◆ What the task asks
List the four schools with teams in the tournament that are named in the interview about the NCAA Men's College Basketball Tournament, in order of first mention.

◆ Excerpt provided

################

STEVE INSKEEP, host:

Last night's so-called play-in game of the NCAA Men's College Basketball Tournament featured a match-up of storied franchises, as they say in sports writing. At each college, however, the stories are not necessarily about sports. Morehead State University in the hills of eastern Kentucky has given education to the children of coal miners. Alabama State University was founded in 1867 by a group of former slaves. Neither school has been a constant part of March Madness, but they had a shot last night. The winner got the last spot in the 64-team tournament, and NPR sports correspondent Tom Goldman was watching. So how'd it turn out, Tom?

TOM GOLDMAN: Well, Morehead State beat Alabama State…

INSKEEP: Yes.

GOLDMAN: …58 to 43. I know you're excited about that.

INSKEEP: Well, it's my alma mater, Morehead State. So I have to…

GOLDMAN: Your alma mater. And you would have been proud. They dominated every part of the game, especially rebounding. Morehead State had a 50 to 27 advantage.

And center Kenneth Faried, who's one of the rebounders in the country, had 21 of those 50 rebounds. And more importantly, he thoroughly out-played his counterpart for Alabama State, a seven-foot center of Navajo descent, the phenomenally named Grlenntys Chief Kickingstallionsims, Jr., so the longest name in the tournament is out, Steve, your school is in.

INSKEEP: Okay. Well, you know, I'm not going to brag about this, because that would not be Morehead's style. We're very modest people. But how far do you think we'll go in the tournament?

(Soundbite of laughter)

GOLDMAN: If you're filling out your bracket, put down your pencil and back away slowly, Steve. By winning last night, the Eagles earned the right to get pummeled by Louisville Friday in the first round. Louisville is number one ranked in the entire field. The Cardinals beat Morehead State by 38 points in November.

INSKEEP: But, you know, it's March Madness. Anything can happen, Tom.

GOLDMAN: But not that.

INSKEEP: Oh. Well, if you don't think that Morehead State is going to be the team, because most years there's a team that surprises - that has some huge surprise early on. If you don't think it's going to be Morehead State, who could it be.

GOLDMAN: Well, I'm not sure if this will be a surprise team, but they're a great story, and we love stories. These are the North Dakota State Bison. Now this is the first year North Dakota State is fully eligible as a Division One school. It made the transition from Division Two.

################

◆ Data extract
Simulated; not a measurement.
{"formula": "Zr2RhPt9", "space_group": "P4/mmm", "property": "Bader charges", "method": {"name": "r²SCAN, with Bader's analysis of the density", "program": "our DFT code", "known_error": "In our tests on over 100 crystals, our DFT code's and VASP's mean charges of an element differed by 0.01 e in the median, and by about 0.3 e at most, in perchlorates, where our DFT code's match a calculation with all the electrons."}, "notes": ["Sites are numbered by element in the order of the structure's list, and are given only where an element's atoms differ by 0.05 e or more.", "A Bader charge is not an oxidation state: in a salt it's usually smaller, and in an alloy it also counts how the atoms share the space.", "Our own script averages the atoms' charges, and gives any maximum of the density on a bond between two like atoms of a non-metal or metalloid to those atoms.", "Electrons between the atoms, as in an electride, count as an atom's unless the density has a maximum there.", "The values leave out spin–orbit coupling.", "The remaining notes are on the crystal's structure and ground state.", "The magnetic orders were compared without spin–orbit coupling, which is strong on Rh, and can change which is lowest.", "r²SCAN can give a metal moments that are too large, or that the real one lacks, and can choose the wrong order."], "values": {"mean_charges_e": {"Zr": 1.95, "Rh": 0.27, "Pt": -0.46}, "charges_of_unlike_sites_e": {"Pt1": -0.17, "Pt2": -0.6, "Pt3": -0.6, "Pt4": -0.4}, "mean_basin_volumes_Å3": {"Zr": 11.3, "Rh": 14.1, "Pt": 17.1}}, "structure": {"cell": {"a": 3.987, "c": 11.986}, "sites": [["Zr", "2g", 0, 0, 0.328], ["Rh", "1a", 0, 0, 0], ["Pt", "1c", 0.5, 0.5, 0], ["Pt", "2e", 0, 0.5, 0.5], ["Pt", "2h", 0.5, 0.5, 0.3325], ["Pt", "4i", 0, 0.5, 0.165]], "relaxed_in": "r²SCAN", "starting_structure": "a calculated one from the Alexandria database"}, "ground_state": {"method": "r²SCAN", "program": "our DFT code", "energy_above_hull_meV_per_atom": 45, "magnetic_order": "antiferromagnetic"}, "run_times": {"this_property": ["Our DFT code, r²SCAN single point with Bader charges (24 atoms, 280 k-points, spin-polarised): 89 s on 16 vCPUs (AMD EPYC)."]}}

################

◆ Task output
Morehead State University, Alabama State University, Louisville, and North Dakota State.